In one brief but fun moment, Robotnik is dancing in his villain-lair-on-wheels when is interrupted by his right hand man, who offers him a coffee. Robotnik responds: “Of course I want a latte, I love the way you make them.” A normal line, right? Nothing special about it.

Carrey however bellows out the second half of it, screaming maniacally at the top of his lungs. A simple “I love the way you make them” becomes a wall-rating “I LLOVVEEE THE WAY YOU MAKE THEM!” He says this in a manner impossible to describe in words, but instantly familiar to anybody who’s seen a Jim Carrey movie from the 90s. Speaking like this used to be par for the course for him, before he made his journey into a generally less theatrical performance style.

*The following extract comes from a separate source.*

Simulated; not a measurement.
{"formula": "AgBiTe2", "space_group": "R-3m", "property": "Seebeck coefficient against doping and temperature", "of": {"carriers": "holes"}, "method": {"name": "Boltzmann equation at a constant relaxation time, on r²SCAN's bands with spin–orbit coupling and without rVV10", "program": "The DFT code and BoltzTraP2 26.3.1", "known_error": "In our tests on six undoped semimetals at 300 K, it had the wrong sign in four, and missed the measured coefficients by 9 to 177 μV/K. In later tests with the DFT code on ScAs and WSi₂, whose bands overlap by over 1 eV, it had the right signs, and missed their small coefficients by up to 7 μV/K. In our tests on 18 doped crystals with gaps under 1 eV in r²SCAN, it missed 76 measured coefficients by 24 μV/K in the median, and nine in ten by under 100."}, "notes": ["BoltzTraP2 interpolated the bands from 773 k-points that symmetry leaves distinct, and misses further points near the edges by about 2 meV.", "Each mass is that of one parabolic band with as many holes and the same conductivity or Seebeck coefficient. Those are of the holes alone, and count the undoped crystal's own among them.", "The values without an axis are for grains of all orientations side by side.", "While one sign of carrier conducts, the coefficient depends on how the relaxation time changes with energy, and not on its length. The second set of values has scattering in proportion to the density of states, which in doped crystals missed measurements by more, nearly always falling short, and sometimes had the wrong sign. Among undoped semimetals it had the measured sign in CoSi, NbP, NbAs, TaAs and ScAs, but on r²SCAN's bands not in Fe₂VAl.", "Doping only moves the Fermi level in the static crystal's bands, which is crude at 10²¹ per cm³. Phonon drag and polarons are left out, and whether the crystal can be so doped or so heated isn't calculated.", "The remaining notes are on the crystal's structure and ground state.", "r²SCAN+rVV10 puts Cu's and Ag's filled d levels too high, so such a compound's gap is typically 0.6 to 1.1 eV too narrow, and can close."], "caution": "Some of these results are doubtful; see the notes after them.", "values": {"net_doping_per_cm3": [1e+18, 1e+19, 1e+20, 1e+21], "seebeck_coefficient_microvolt_per_K": {"300 K": [23, 47, 143, 57], "600 K": [24, 33, 104, 99], "900 K": [18, 22, 62, 123]}, "seebeck_coefficient_with_scattering_by_density_of_states_microvolt_per_K": {"300 K": [-36, -26, 37, 42], "600 K": [-47, -44, -11, 62], "900 K": [-40, -38, -23, 60]}, "seebeck_coefficient_by_axis_microvolt_per_K": {"a": {"300 K": [31, 55, 146, 59], "600 K": [34, 43, 113, 100], "900 K": [27, 31, 71, 124]}, "c": {"300 K": [8, 33, 139, 54], "600 K": [7, 15, 88, 97], "900 K": [1, 5, 45, 121]}}, "conductivity_over_relaxation_time_1e18_per_ohm_m_s": {"300 K": [8.1, 8.2, 15, 120], "600 K": [22, 22, 25, 110], "900 K": [40, 40, 41, 110]}, "conductivity_over_relaxation_time_by_axis_1e18_per_ohm_m_s": {"a": {"300 K": [7.8, 7.9, 15, 120], "600 K": [21, 21, 25, 110], "900 K": [39, 39, 41, 110]}, "c": {"300 K": [8.7, 8.7, 16, 110], "600 K": [23, 23, 26, 100], "900 K": [42, 42, 43, 100]}}, "undoped_seebeck_coefficient_microvolt_per_K": {"300 K": 20, "600 K": 23, "900 K": 17}, "undoped_seebeck_coefficient_with_scattering_by_density_of_states_microvolt_per_K": {"300 K": -37, "600 K": -47, "900 K": -40}, "undoped_seebeck_coefficient_by_axis_microvolt_per_K": {"a": {"300 K": 28, "600 K": 33, "900 K": 26}, "c": {"300 K": 5, "600 K": 6, "900 K": 0}}, "undoped_conductivity_over_relaxation_time_1e18_per_ohm_m_s": {"300 K": 8.1, "600 K": 22, "900 K": 40}, "undoped_conductivity_over_relaxation_time_by_axis_1e18_per_ohm_m_s": {"a": {"300 K": 7.8, "600 K": 21, "900 K": 39}, "c": {"300 K": 8.7, "600 K": 23, "900 K": 42}}, "undoped_carriers_of_each_sign_per_cm3": {"300 K": 2.8e+19, "600 K": 8.2e+19, "900 K": 1.7e+20}, "fermi_level_below_the_valence_band_top_eV": {"300 K": [0.01, 0.02, 0.06, 0.21], "600 K": [0.0, 0.0, 0.03, 0.19], "900 K": [-0.02, -0.02, 0.01, 0.17]}, "conductivity_mass_in_electron_masses": {"300 K": [0.2, 0.2, 0.21, 0.24], "600 K": [0.23, 0.23, 0.23, 0.26], "900 K": [0.25, 0.25, 0.25, 0.28]}, "seebeck_mass_in_electron_masses": {"300 K": [1.4, 1.5, 1.7, 1.9], "600 K": [1.8, 1.8, 1.8, 1.8], "900 K": [1.8, 1.8, 1.8, 1.8]}, "highest_power_factor_over_relaxation_time_1e10_W_per_m_K2_s": {"300 K": 51, "600 K": 110, "900 K": 160}, "doping_at_that_power_factor_per_cm3": {"300 K": 4e+20, "600 K": 7e+20, "900 K": 1e+21}, "seebeck_coefficient_at_that_power_factor_microvolt_per_K": {"300 K": 100, "600 K": 120, "900 K": 123}, "overlap_of_these_bands_eV": 0.03}, "structure": {"cell": {"a": 4.382, "c": 20.952}, "sites": [["Ag", "3a", 0, 0, 0], ["Bi", "3b", 0, 0, 0.5], ["Te", "6c", 0, 0, 0.2559]], "relaxed_in": "r²SCAN+rVV10", "starting_structure": "a calculated one from the Materials Project"}, "ground_state": {"method": "r²SCAN+rVV10", "program": "dft", "energy_above_hull_meV_per_atom": 13, "magnetic_order": "none"}, "notes_on_the_results": {"notes": ["The undoped crystal's own electrons and holes change the coefficient by 10 μV/K or more up to 10²⁰ per cm³ at 300 K, up to 10²⁰ at 600 K and up to 10²¹ at 900 K, and the second set's often at heavier doping and lower temperature too. Those values hang on the overlap, and on giving electrons and holes the same relaxation time. r²SCAN can close a real gap. HSE06 gives these bands a gap of 0.15 eV.", "The bands have an overlap of 0.03 eV, against a gap of 0.06 eV without spin–orbit coupling. A narrow gap or an overlap can change much with the method, and these results with it.", "Within 0.3 eV of their top, the valence bands have maxima at a point near k = (0.2, 0.2, 0) (6 valleys), at a point near k = (0.11, 0, 1.11) (6 valleys, 0.12 eV lower) and at the zone-boundary point k = (0, 0.5, 1) (3 valleys, 0.25 eV lower). Here k is in the reciprocal axes of the conventional cell. Valleys with a barrier of under 15 meV between them count as one.", "If the real crystal has a gap, even HSE06 may leave it too narrow or closed, since the structure was relaxed without one, which can move the bonds that set it.", "The undoped values hang on the overlap, and the coefficient above all on the assumption that electrons and holes have the same relaxation time. At 300, 600 and 900 K the two sets disagree even in its sign, so the bands alone don't settle it.", "The highest power factor is sought among the dopings of 10¹⁷ to 10²¹ per cm³ that give the coefficient the carriers' own sign, and leave the Fermi level within 0.5 eV of the overlap. At 900 K it is still rising at one of those limits.", "The remaining notes are on the crystal's structure and ground state.", "Learned potentials relaxed some other structures of this formula and put them higher, and DFT didn't calculate them, so one may still be lower."]}, "run_times": {"this_property": ["r²SCAN single point, 3 runs (4 atoms): from 5 s (108 k-points) to 11 s (2,048 k-points) on 4 vCPUs, summing to 22 s.", "r²SCAN single point with band energies, 3 runs (4 atoms, 392 k-points): from 5 s (bands at 39 k-points) to 26 s (bands at 213 k-points) on 4 vCPUs, summing to 37 s.", "r²SCAN+SOC single point with band energies, 4 runs (4 atoms, 500 k-points): from 9 s (bands at 48 k-points) to 21 s (bands at 257 k-points) on 16 vCPUs (AMD EPYC), summing to 66 s.", "BoltzTraP2, band interpolation and Boltzmann transport (4 atoms, 4 bands, 773 irreducible k-points): 38 s on 4 vCPUs (AMD EPYC).", "BoltzTraP2, band interpolation and search for valleys (4 atoms, 4 bands, 773 irreducible k-points): 34 s on 4 vCPUs (AMD EPYC).", "Together these used 26 vCPU-minutes."]}}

It’s a funny moment, the joke arising entirely from the inappropriateness of Carrey’s intonation. It doesn’t make sense for him to deliver the line in that way. This sort of wildly unhinged interpretation of simple dialogue is reminiscent of the work of Nicolas Cage, whose many comparable moments often carry extra oomph, because they regularly exist in the realm of drama rather than comedy. Or, as in here, a hammy villainous performance with gadgets, yelling, SFX and scenery chewing.

Here’s an idea: how about somebody makes a hard-hitting drama co-starring Carrey and Cage, featuring both actors in overtly melodramatic mode? Now that I would pay to see. But for now, in the canon of Carrey, we have to settle for the crumbs of craziness dished up in Sonic. Or perhaps we can rewind to the good old times and delve into those 90s classics.